Right now, however, the site won't launch at all in my Azure emulator, presenting a generic "Internal server error - 500" when I try to start the application. The emulator isn't hitting any of my code, however, nor is it logging anything to the Windows System or Application logs. So I have no idea why it's failing.

I've checked the code into source control and built it on another machine, where it had exactly the same problem. So I know it's something under source control. I just don't know what.

I hate very little in this world, but lazy developers who fail to provide debugging information bring me near to violence. A simple error stack would probably lead me to the answer in seconds.

Update: The problem was in the web.config file.

Earlier, I copied a connection string element from a transformation file into the master web.config file, but I forgot to remove the transformation attributes xdt:Transform="Replace" and xdt:Locator="Match(name)". This prevented the IIS emulator from parsing the configuration file, which caused the 500 error.

I must reiterate, however, that some lazy developer neglected to provide this simple piece of debugging information, and my afternoon was wasted as a result.

It reminds me of a scene in Terry Pratchett's and Neil Gaiman's Good Omens (one of the funniest books ever written). Three demons are comparing notes on how they have worked corruption on the souls of men. The first two have each spent years tempting a priest and corrupting a politician. Crowley's turn:

"I tied up every portable telephone system in Central London for forty-five minutes at lunchtime," he said.

"Yes?" said Hastur. "And then what?"

"Look, it wasn't easy," said Crowley.

"That's all?" said Ligur.

"Look, people—"

"And exactly what has that done to secure souls for our master?" said Hastur.

Crowley pulled himself together.

What could he tell them? That twenty thousand people got bloody furious? That you could hear the arteries clanging shut all around the city? And that then they went back and took it out on their secretaries or traffic wardens or whatever, and they took it out on other people? In all kinds of vindictive little ways which, and here was the good bit, they thought up themselves. The pass-along effects were incalculable. Thousands and thousands of souls all got a faint patina of tarnish, and you hardly have to lift a finger.

Somehow, debugging the Azure emulator made me think of Crowley, who no doubt helped Microsoft write the thing.

W-8 a second...

After installing Windows 8 yesterday, I discovered some interaction problems with my main tool, Visual Studio 2012. Debugging Azure has suddenly become difficult. So after installing the OS upgrade, I spent about five hours re-installing or repairing a whole bunch of other apps, and I'm not even sure I found the causes of the problems.

The next step is to install new WiFi drivers. But seriously, I'm only a few troubleshooting steps from rebuilding the computer from scratch back on Windows 7.

Cue the cursing...

W-8, W-8!

This morning I installed Microsoft Windows 8 on my laptop.
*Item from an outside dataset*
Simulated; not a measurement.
{"material": "amorphous Ti₅₅Hf₂₇Al₁₈ oxide", "nominal_atomic_percent": {"Al": 6.19, "Hf": 9.28, "O": 65.64, "Ti": 18.9}, "how_its_cells_were_made": "The learned potential PET-MAD-S 1.6 cooled 6 melts of about 98 atoms (starting temperature 3700 to 4300 K) at 82 to 95 K/ps, with its pressure corrected to DFT's, to 45% of their starting temperature, and then to 300 K in a few ps. VASP, in r²SCAN+rVV10 without spin, then relaxed each glass's atoms and volume at 0 K. Springs kept the hot anions from pairing. So fast a quench leaves more disorder than a real glass has, and the composition may really crystallise or unmix.", "cell": "Number 2 of 6. One cell's values scatter about the glass's.", "atoms_in_the_cell": {"Al": 6, "Hf": 9, "O": 65, "Ti": 19}, "structure": {"method": "A learned potential's quench, last relaxed in r²SCAN+rVV10 by our DFT code.", "cubic_cell_side_angstrom": 10.394, "positions_angstrom": {"Al": [[8.76, 10.31, 9.85], [4.3, 10.19, 4.66], [3.37, 0.14, 9.15], [0.8, 2.2, 9.38], [2.75, 1.05, 1.09], [3.84, 8.12, 8.07]], "Hf": [[10.35, 4.58, 3.43], [9.5, 1.39, 4.58], [8.24, 8.42, 3.41], [0.69, 3.85, 6.47], [6.26, 1.84, 4.84], [3.24, 7.18, 0.41], [6.4, 9.32, 7.35], [3.3, 7.46, 5.4], [0.78, 8.1, 8.38]], "O": [[2.19, 0.4, 2.59], [4.71, 5.01, 7.15], [1.07, 2.96, 4.45], [7.67, 1.8, 3.43], [7.49, 5.86, 6.73], [2.71, 8.81, 9.33], [8.42, 7.7, 1.31], [3.11, 1.14, 7.63], [5.79, 10.35, 5.69], [4.93, 8.34, 0.97], [9.0, 0.75, 1.04], [6.46, 1.71, 1.02], [5.26, 4.01, 1.14], [3.84, 3.61, 3.7], [8.58, 9.95, 4.51], [6.7, 4.85, 9.03], [4.95, 2.63, 6.24], [1.11, 9.9, 7.6], [3.16, 9.45, 5.92], [5.06, 7.71, 6.76], [9.85, 2.66, 2.8], [6.89, 7.74, 8.75], [9.27, 3.56, 7.87], [3.17, 1.23, 4.9], [10.13, 5.93, 1.67], [1.83, 8.2, 1.64], [0.14, 1.77, 6.4], [1.66, 3.22, 8.21], [3.98, 6.32, 2.13], [6.49, 9.02, 2.62], [9.0, 5.91, 9.78], [4.14, 8.58, 3.81], [2.91, 5.11, 0.2], [7.08, 9.74, 0.16], [6.36, 4.03, 4.74], [4.55, 2.95, 9.17], [0.38, 3.42, 0.17], [1.05, 5.4, 5.03], [7.11, 2.21, 8.77], [9.88, 8.1, 6.88], [10.1, 8.93, 2.55], [4.42, 6.04, 4.6], [2.38, 7.31, 7.23], [9.23, 6.83, 4.43], [10.39, 5.73, 7.31], [4.47, 6.85, 9.17], [1.47, 7.86, 4.52], [7.99, 10.24, 8.11], [9.95, 8.91, 9.9], [1.15, 6.81, 10.06], [5.13, 0.76, 3.28], [4.82, 9.7, 8.39], [8.27, 4.95, 2.95], [6.5, 6.34, 1.24], [6.78, 6.94, 4.0], [9.77, 1.23, 9.05], [0.75, 0.05, 4.63], [1.67, 4.69, 2.32], [1.94, 0.99, 9.98], [7.94, 3.74, 0.64], [2.91, 2.62, 1.7], [7.94, 1.74, 5.97], [2.77, 3.91, 6.17], [9.18, 4.16, 5.19], [4.21, 0.38, 0.42]], "Ti": [[5.85, 6.06, 7.97], [8.35, 2.22, 1.72], [5.74, 0.15, 1.51], [6.65, 7.97, 0.19], [1.08, 4.97, 0.57], [3.59, 2.91, 7.63], [7.69, 5.25, 4.79], [3.73, 4.38, 1.85], [6.16, 3.24, 10.02], [8.15, 5.54, 1.15], [10.34, 7.78, 0.97], [1.76, 0.42, 6.27], [8.72, 5.27, 8.12], [5.35, 7.4, 2.88], [2.52, 2.27, 3.6], [4.45, 4.36, 5.36], [0.14, 6.96, 5.64], [8.5, 1.78, 7.77], [1.36, 9.22, 3.22]]}}, "density": {"method": "The volume that VASP's r²SCAN+rVV10 gave after the learned potential's quench.", "known_error": "It was 4% from the measured density (root mean square) in 45 oxide glasses and dense films.", "g_per_cm3": 5.5}, "thermal_conductivity": {"method": "Calculated by the harmonic theory of Allen and Feldman, in r²SCAN+rVV10 without spin, by our plane-wave PAW DFT code. That relaxed the cell's atoms again at its volume, to 0.003 eV/Å, and found its force constants by perturbation theory, at 500 eV and Γ. They were interpolated to 4×4×4 wavevectors, with the long-ranged forces of the Born charges. A mode's diffusivity sums its couplings to the others by the heat flux, and we gave that sum's delta function a Gaussian's standard deviation of 1.3 meV, which is four spacings of the lower half of the modes. The modes have Bose–Einstein statistics, and the structure is frozen at every temperature. Anharmonicity, the long free paths of sound waves, any electrons' heat and a film's interfaces are left out.", "known_error": "It usually reads low, and it failed its check on films. For about 55 bulk oxide glasses at room temperature, it gave a median 0.8 of the measured value, and 0.65 to 1.1 for eight in ten. About a quarter of those were measured as diffusivities, which we multiplied by our own heat capacities. For 19 oxide and nitride films the median was 0.8 too, but that range was 0.5 to 1.6, and it predicted the changes between one laboratory's films no better than assuming none. In–Zn and In–Ga–Zn oxides read 0.45 to 0.75, and no oxide of Hf or Zr could be checked. Other temperatures are nearly unchecked, and the cold values can be much lower still, as Si₃N₄'s was at 100 K.", "at_300_k_w_per_m_k": 1.06, "along_x_y_and_z_at_300_k_w_per_m_k": [1.02, 1.03, 1.13], "by_temperature_w_per_m_k": {"100 K": 0.446, "150 K": 0.673, "200 K": 0.846, "250 K": 0.972, "300 K": 1.06, "400 K": 1.18, "500 K": 1.25, "600 K": 1.29}}, "dielectric_response": {"method": "Perturbation theory in r²SCAN+rVV10 by our DFT code, on a shifted 2×2×2 mesh, with the ions' part from the harmonic modes at Γ. One soft mode can dominate that part in a cell.", "known_error": "These weren't themselves checked against measurements. In 356 oxide cells both constants were a median 2% above those of a method in VASP, whose static constant erred by about 25% against measured oxides. That one was 1.6 to 1.8 times too high for five of nine films with much La or Zr, and only 0.4 to 0.6 of the four highest measured constants, those of Nb₂O₅, SrTa₂O₆, LaLuO₃ and a bismuth borate.", "electronic_dielectric_constant": 4.88, "static_dielectric_constant": 25.5, "mean_born_charges_e": {"Al": 3.19, "Hf": 5.21, "O": -2.5, "Ti": 5.09}}, "run_times": ["r²SCAN+rVV10 relaxation, perturbation theory with a field and Allen–Feldman sums in our DFT code (99 atoms): 625 s on 16 vCPUs (AMD EPYC)."]}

As a professional geek, getting software after it's released to manufacturing but before the general public is a favorite part of my job.
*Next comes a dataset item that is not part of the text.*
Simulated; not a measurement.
{"formula": "Co2Pt", "space_group": "Cmcm", "property": "relaxed structure and formation energy", "method": {"name": "r²SCAN", "program": "dft", "known_error": "On magnetic metals in our tests, it missed measured formation enthalpies by 0.08 eV per atom and volumes by 2% on average. Its competing phases and elements may have used one too. Put on one zero, their energies agreed within 0.13 meV per atom in nine of ten, but about one magnetic run in fifty ended in another state."}, "notes": ["A learned potential took the relaxation's first steps, and DFT finished it. No distortion of lower symmetry was looked for, except any that an order of spins or orbitals brings, so the crystal may be unstable against one.", "The values with spin–orbit coupling rest on a further run, with no atom moved and the spins started along c. All the others leave it out.", "The hull is built from a list of measured and predicted phases of these elements, in the same method. Most of those were relaxed by a learned potential and then loosely by DFT, which in a few left the potential's cell as it was.", "In our tests the cohesive energies of 22 transition metals missed by 0.4 eV per atom on average, and a compound carries its elements' errors in proportion.", "The states at the Fermi level are averaged over about 0.1 eV.", "The formation energy is relative to ferromagnetic fcc Co (lower in r²SCAN than its usual form) and fcc Pt.", "r²SCAN puts the magnetic metals Cr, Fe and Co too low in energy beside many of their compounds, so one that has been made can seem unstable, most of all where that element is among its competing phases. In our tests, the formation energies of CoSb, Co₂P, Zr₂Co, HfCo₂, FeGe, FeSi and Cr₃Si lay about 0.1 to 0.2 eV per atom above measured ones, but those of Pt's alloys with Cr or Fe (CrPt₃, FePt, FePt₃ and Fe₃Pt) lay about as far below.", "r²SCAN can give a metal moments that are too large, or that the real one lacks, and can choose the wrong order."], "values": {"formation_energy_eV_per_atom": -0.084, "energy_above_hull_meV_per_atom": 40, "cohesive_energy_eV_per_atom": 5.13, "band_gap_eV": 0.0, "states_at_fermi_level_per_eV_per_atom": 0.53, "unenhanced_sommerfeld_coefficient_mJ_per_K2_per_mol_of_atoms": 1.24, "density_g_per_cm3": 13.94, "volume_Å3_per_atom": 12.43, "magnetic_order": "ferromagnetic", "kind_of_order_is_decided_in_this_method": true, "net_moment_μB_per_formula_unit": 4.2, "formation_energy_with_spin_orbit_eV_per_atom": -0.078, "band_gap_with_spin_orbit_eV": 0.0, "states_at_fermi_level_with_spin_orbit_per_eV_per_atom": 0.58, "dimensions_of_bonding": 3, "is_polar": false, "nearest_neighbours_Å": {"Co–Co": 2.51, "Co–Pt": 2.58}, "neighbours": {"Co": "7 Co at 2.51 to 2.82 Å and 5 Pt at 2.58 to 2.71 Å [anticuboctahedron]", "Pt": "10 Co at 2.58 to 2.71 Å and 2 Pt at 2.66 Å [anticuboctahedron]"}, "lowest_mixture_of_other_formulas": [{"formula": "Co3Pt", "space_group": "P6_3/mmc", "share_of_atoms": 0.8, "formation_energy_eV_per_atom": -0.117, "structure_is_from": "the Materials Project"}, {"formula": "CoPt2", "space_group": "I4/mmm", "share_of_atoms": 0.2, "formation_energy_eV_per_atom": -0.152, "structure_is_from": "Alexandria"}], "energy_above_that_mixture_meV_per_atom": 40}, "structure": {"cell": {"a": 7.995, "b": 4.482, "c": 4.162}, "sites": [["Co", "8g", 0.1761, 0.1665, 0.25], ["Pt", "4c", 0, 0.6843, 0.25]], "relaxed_in": "r²SCAN", "before_relaxation": {"source": "a calculated one from the Alexandria database", "space_group": "Cmcm", "cell": {"a": 7.977, "b": 4.529, "c": 4.208}, "sites": [["Co", "8g", 0.1745, 0.1657, 0.25], ["Pt", "4c", 0, 0.6832, 0.25]]}}, "notes_on_the_results": {"notes": ["Another structure of this formula, one from Alexandria in space group Pnma, lies 1 meV per atom above the crystal, which counts as a tie, and has nearly the same volume."]}, "run_times": {"relaxation_and_ground_state": ["The learned potential PET-OMat, first guess at the structure, which DFT may not use (6 atoms): 10 s on 4 vCPUs (AMD EPYC).", "r²SCAN single point, 7 runs (6 atoms): from 8 s (120 k-points, spin-polarised) to 39 s (640 k-points, spin-polarised, light settings) on 4 vCPUs (AMD EPYC), summing to 2.6 min.", "r²SCAN single point, 9 runs (12 atoms, spin-polarised): from 9 s (320 k-points, light settings) to 29 s (576 k-points) on 16 vCPUs (AMD EPYC), summing to 2.6 min.", "r²SCAN relaxation, 6 runs (spin-polarised): from 10 s (6 atoms, 512 k-points, 6 steps) to 35 s (12 atoms, 576 k-points, 5 steps) on 16 vCPUs (AMD EPYC), summing to 2.3 min.", "r²SCAN single point (6 atoms, 640 k-points, spin-polarised, light settings): 40 s on 4 vCPUs (AMD EPYC).", "r²SCAN single point with band energies (6 atoms, 1,152 k-points, bands at 430 k-points, spin-polarised): 28 s on 16 vCPUs (AMD EPYC).", "r²SCAN single point with density of states (6 atoms, 256 k-points, 2,048-point k-mesh for the density of states, spin-polarised): 19 s on 16 vCPUs (AMD EPYC).", "r²SCAN+SOC single point with density of states (6 atoms, 256 k-points, 2,048-point k-mesh for the density of states): 73 s on 16 vCPUs (AMD EPYC).", "Together these used 2.1 vCPU-hours."]}}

It took almost no effort to set up, and I figured out the interface in just a few minutes. I like the new look, especially the active content on the Start screen. It definitely has a more mobile-computing look than previous Windows versions, with larger click targets (optimized for touch screens) and tons of integration with Windows Accounts. I haven't linked much to my LiveID yet, as I don't really want to share that much with Microsoft, but I'll need it to use SkyDrive and to rate and review the new features.

I also did laundry, vacuumed, cleaned out all my old programming books (anyone want a copy of Inside C# 2 from 2002?), and will now go shopping. And I promise never to share that level of picayune personal detail again on this blog.